Results may differ with different lenders. In this environment, most lenders just want money, not used cars, not real estate or other collateral, and not the maintenance/upkeep or prepare for sale out of pocket costs that go with repos.
Talk to your lender! A hallmark of the debtor in trouble is that the debtors go quiet, as if in a bunker, and they often stop answering the phone or opening the mail because it's all just bad news. The lender has few options, other than a few collecting phone calls or letters, short of foreclosure through some lawyer. Lenders/financial institutions hate to spend money; but they smile when cash comes in the door (through loan repayments, or deposits, etc.) Most lenders really want a "performing asset", e.g., a loan that pays every month, that looks good on periodic financial reports, and thus tends to raise stock prices.
The debtors, usually, are the ones with fewer rules, and craft debt solutions with any lender that the lender probably can't generate. Besides, a troubled loan, e.g., one in default, is a thorn in the side of the responsible VP at the lender, and his supervisor is expecting that guy to come up with a solution. A debtor's proposal for cure is almost always welcome by that V-P, whether it flies or not. Be prepared, of course, to negotiate.

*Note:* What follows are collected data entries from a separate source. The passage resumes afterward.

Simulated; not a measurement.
{"formula": "Sc3CSb", "space_group": "Cmmm", "property": "electric field gradients and quadrupole couplings", "method": {"name": "r²SCAN", "program": "dft", "known_error": "In our tests on 74 crystals, 83 quadrupole couplings of various elements lay typically 10% from the measured ones, and within 25% four times in five, though small ones can be far off."}, "notes": ["The gradients are for atoms at rest. Vzz is the tensor's principal value of largest size. A coupling is the size of eQVzz/h, for the isotope's tabulated quadrupole moment Q (Stone, IAEA, INDC(NDS)-0833, 2021). A site's number counts its element's sites in the structure's order.", "Spin–orbit coupling is left out, which can move the gradients at and beside Sb. In our tests it moved some heavy elements' by next to nothing, and Bi's in Bi₂Se₃ by over half."], "caution": "Some of these results are doubtful; see the notes after them.", "values": {"sites": {"Sc1": {"Vzz_1e21_V_per_m2": -11.5, "asymmetry": 0.05, "isotope": "45Sc", "quadrupole_coupling_size_MHz": 61.2, "highest_NQR_line_MHz": 13.1}, "Sc2": {"Vzz_1e21_V_per_m2": 3.6, "asymmetry": 0.62, "isotope": "45Sc", "quadrupole_coupling_size_MHz": 19.1, "highest_NQR_line_MHz": 3.93}, "Sc3": {"Vzz_1e21_V_per_m2": -11.4, "asymmetry": 0.47, "isotope": "45Sc", "quadrupole_coupling_size_MHz": 60.6, "highest_NQR_line_MHz": 12.7}, "C": {"Vzz_1e21_V_per_m2": -0.43, "asymmetry": 0.23}, "Sb": {"Vzz_1e21_V_per_m2": 2.16, "asymmetry": 0.59, "Vzz_axis": "along c", "isotope": "121Sb", "quadrupole_coupling_size_MHz": 28.4, "highest_NQR_line_MHz": 8.03}}}, "structure": {"cell": {"a": 6.307, "b": 13.434, "c": 4.46}, "sites": [["Sc", "4e", 0.25, 0.25, 0], ["Sc", "4g", 0.2367, 0, 0], ["Sc", "4j", 0, 0.1298, 0.5], ["C", "4i", 0, 0.1283, 0], ["Sb", "4j", 0, 0.3634, 0.5]], "relaxed_in": "r²SCAN", "starting_structure": "a calculated one from the Alexandria database"}, "ground_state": {"method": "r²SCAN", "program": "dft", "energy_above_hull_meV_per_atom": 17, "magnetic_order": "none"}, "notes_on_the_results": {"notes": ["By Löwdin's projections, Sb's p orbital along the axis of Vzz holds 1.36 electrons, and the two across it 1.35 each on average. These counts move charge from anions to cations, so they compare only between sites with like neighbours, and to about 0.03 electron. In our tests an imbalance of under 0.2 electron followed the gradient poorly.", "At Sc1, Sc2, Sc3 and C, a coarser mesh of k-points may change the gradient by up to a quarter, or by 0.04 × 10²¹ V/m² where it is small.", "The remaining notes are on the crystal's structure and ground state.", "The crystal lies 17 meV per atom above another structure of this formula, one from OQMD in space group Pm-3m."]}, "run_times": {"this_property": ["r²SCAN single point with electric field gradients, 2 runs (10 atoms): 14 s (960 k-points) and 29 s (1,944 k-points) on 16 vCPUs.", "r²SCAN single point (10 atoms, 448 k-points): 45 s on 4 vCPUs (Intel Xeon).", "Together these used 14 vCPU-minutes."]}}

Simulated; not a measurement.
{"formula": "Pd4SnSb3", "space_group": "Imm2", "property": "plasma frequency and Fermi velocity", "method": {"name": "r²SCAN", "program": "The DFT code and BoltzTraP2 26.3.1", "known_error": "In our tests on 28 metals, its plasma frequencies missed the measured ones by 13% in the median and were mostly too high, most of all in the magnets Fe and FeSn, at 1.7 and 2.6 times the measured."}, "notes": ["BoltzTraP2 interpolated the bands from 1513 irreducible k-points. The sums over the Fermi surface are at 300 K, without spin–orbit coupling. The plasma frequency is Drude's, unscreened. All electrons are taken to have one mean free path λ, which isn't calculated. Correlations that make electrons heavier are left out."], "structure": {"cell": {"a": 4.094, "b": 11.307, "c": 7.063}, "sites": [["Pd", "4d", 0, 0.1246, 0], ["Pd", "4d", 0, 0.375, 0.0054], ["Sn", "2a", 0, 0, 0.3372], ["Sb", "2b", 0, 0.5, 0.3359], ["Sb", "4d", 0, 0.2548, 0.669]], "relaxed_in": "r²SCAN", "starting_structure": "a calculated one, made by putting other elements into a structure from the Materials Project or the Crystallography Open Database and relaxing it with the learned potential PET-OMat"}, "values": {"plasma_frequency_eV": 5.78, "rms_fermi_velocity_1e5_m_per_s": 8.51, "resistivity_times_mean_free_path_1e-16_ohm_m2": 13.2, "lowest_plasma_frequency_eV": 5.31, "highest_plasma_frequency_eV": 6.14, "resistivity_times_mean_free_path_along_best_axis_1e-16_ohm_m2": 11.8, "resistivity_times_mean_free_path_along_worst_axis_1e-16_ohm_m2": 15.0}, "ground_state": {"method": "r²SCAN", "program": "dft", "energy_above_hull_meV_per_atom": 0, "magnetic_order": "none"}, "notes_on_the_results": {"notes": ["The plasma frequency is 6.14 eV along a, 5.86 along c and 5.31 along b, with a root mean square of 5.78. On their own k-mesh, these sums have 0.36 states per eV and atom at the Fermi level.", "The resistivity times λ is 11.8 × 10⁻¹⁶ Ω m² along a, 13.3 along c and 15.0 along b, with a harmonic mean of 13.2."]}, "run_times": {"this_property": ["r²SCAN single point with band energies (8 atoms, 300 k-points, bands at 93 k-points): 32 s on 4 vCPUs (AMD EPYC).", "r²SCAN single point with band energies, 7 runs (8 atoms, 300 k-points): from 16 s (bands at 221 k-points) to 33 s (bands at 756 k-points) on 16 vCPUs (AMD EPYC), summing to 2.8 min.", "BoltzTraP2, band interpolation and Boltzmann transport, 4 runs (8 atoms, 6 bands): from 8 s (537 irreducible k-points) to 16 s (1,513 irreducible k-points) on 4 vCPUs (AMD EPYC), summing to 50 s.", "Together these used 51 vCPU-minutes."]}}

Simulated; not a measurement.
{"formula": "Li2Sc2IrPdSn2", "space_group": "P-4m2", "property": "orbital make-up of the electronic states", "method": {"name": "r²SCAN, with Löwdin's projections of the states", "program": "our DFT code", "known_error": "In our tests on 61 crystals, our DFT code and VASP agreed within 0.05 eV on a centre and 1 point on a share nine times in ten, but another choice of orbitals often changes a share by 10 to 60% of itself, and typically moves a centre by 0.1 eV, or by 0.3 for an early metal's d and 0.7 for a metal's p."}, "notes": ["Our DFT code projects the states on free atoms' orbitals, made orthogonal by Löwdin's method, and our own script averages over energy, so counts and shares are approximate.", "A shell's centre is the mean energy of the middle 80% of its filled states, over all its element's atoms, and its marks are the means around their 10% and 90% points. Its count includes its share of the bonds, so a formally empty shell has one too.", "Energies are from the Fermi level, and states are counted down to −12 eV, or −17 for Sc 3d, Sn 5s and Sn 5p. A shell may have gaps between its marks, so its centre is a mean and needn't be a level. Weight in a distant band can pull a mark far out, and the centre too.", "Densities of states are of both spins, and are converged to about 5%, except beside narrow peaks and in dips. Those at the Fermi level are averaged over about 0.1 eV, so beside a steep edge they take in its tail.", "The rest of the states lies in shells that aren't named, such as most elements' outer s, or in no orbital, as between the atoms. Most metals' empty p shells aren't projected on, so their neighbours' counts and shares take in part of that weight.", "The d shell of Sc is wide enough to take in part of the neighbours' states, so its weight in the filled states and at the Fermi level can be too high.", "These states are calculated without spin–orbit coupling, which would split Ir 5d and Sn 5p."], "structure": {"cell": {"a": 4.577, "c": 6.483}, "sites": [["Li", "1a", 0, 0, 0], ["Li", "1c", 0.5, 0.5, 0.5], ["Sc", "2g", 0, 0.5, 0.2431], ["Ir", "1b", 0.5, 0.5, 0], ["Pd", "1d", 0, 0, 0.5], ["Sn", "2g", 0, 0.5, 0.7525]], "relaxed_in": "r²SCAN", "starting_structure": "a calculated one from the Open Quantum Materials Database"}, "values": {"filled_shells": {"Sc 3d": {"electrons_per_atom": 1.9, "centre_eV": -1.84, "lower_mark_eV": -5.1, "upper_mark_eV": -0.2}, "Ir 5d": {"electrons_per_atom": 8.2, "centre_eV": -2.49, "lower_mark_eV": -4.0, "upper_mark_eV": -0.9}, "Pd 4d": {"electrons_per_atom": 9.3, "centre_eV": -3.44, "lower_mark_eV": -4.3, "upper_mark_eV": -2.3}, "Sn 5s": {"electrons_per_atom": 1.4, "centre_eV": -7.97, "lower_mark_eV": -8.9, "upper_mark_eV": -3.9}, "Sn 5p": {"electrons_per_atom": 3.4, "centre_eV": -2.82, "lower_mark_eV": -4.8, "upper_mark_eV": -0.5}}, "states_at_the_fermi_level_per_eV_per_atom": 0.42, "mean_states_per_eV_per_atom_in_ranges_from_the_fermi_level": {"−1.5 to 0 eV": 0.55, "−0.3 to 0 eV": 0.5, "0 to 0.3 eV": 0.38, "0 to 1.5 eV": 0.13}, "shares_at_the_fermi_level_percent": {"Sc 3d": 48, "Sn 5p": 24, "Ir 5d": 14, "Pd 4d": 2, "Sn 5s": 1, "the rest": 10}, "states_at_the_fermi_level_per_eV_per_atom_of_its_element": {"Sc 3d": 0.81, "Ir 5d": 0.48, "Pd 4d": 0.082, "Sn 5s": 0.013, "Sn 5p": 0.4}}, "ground_state": {"method": "r²SCAN", "program": "our DFT code", "energy_above_hull_meV_per_atom": 0, "magnetic_order": "none"}, "notes_on_the_results": {"notes": ["Within 1.5 eV of the Fermi level the density of states, per eV and atom and averaged over about 0.1 eV, is highest (0.67) at −0.40 eV. Unaveraged, it is under 0.002, as in a gap or a very light band, from about +0.43 to +1.18 eV."]}, "run_times": {"this_property": ["Our DFT code, r²SCAN single point with density of states (8 atoms, 384 k-points, 1,960-point k-mesh for the density of states): 1.8 min on 4 vCPUs (Intel Xeon)."]}}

At the very least, a debtor's proposal buys time. In itself, sometimes, the passage of time enables a debtor to sweeten a proposal or do a pay-off, or sale.
Like all "legal documents", Security Agreements were drafter by lawyers. Have an experienced lawyer licensed in your jurisdiction review and explain your rights under the existing documentation, then use that representative to spearhead your dealings with your banks.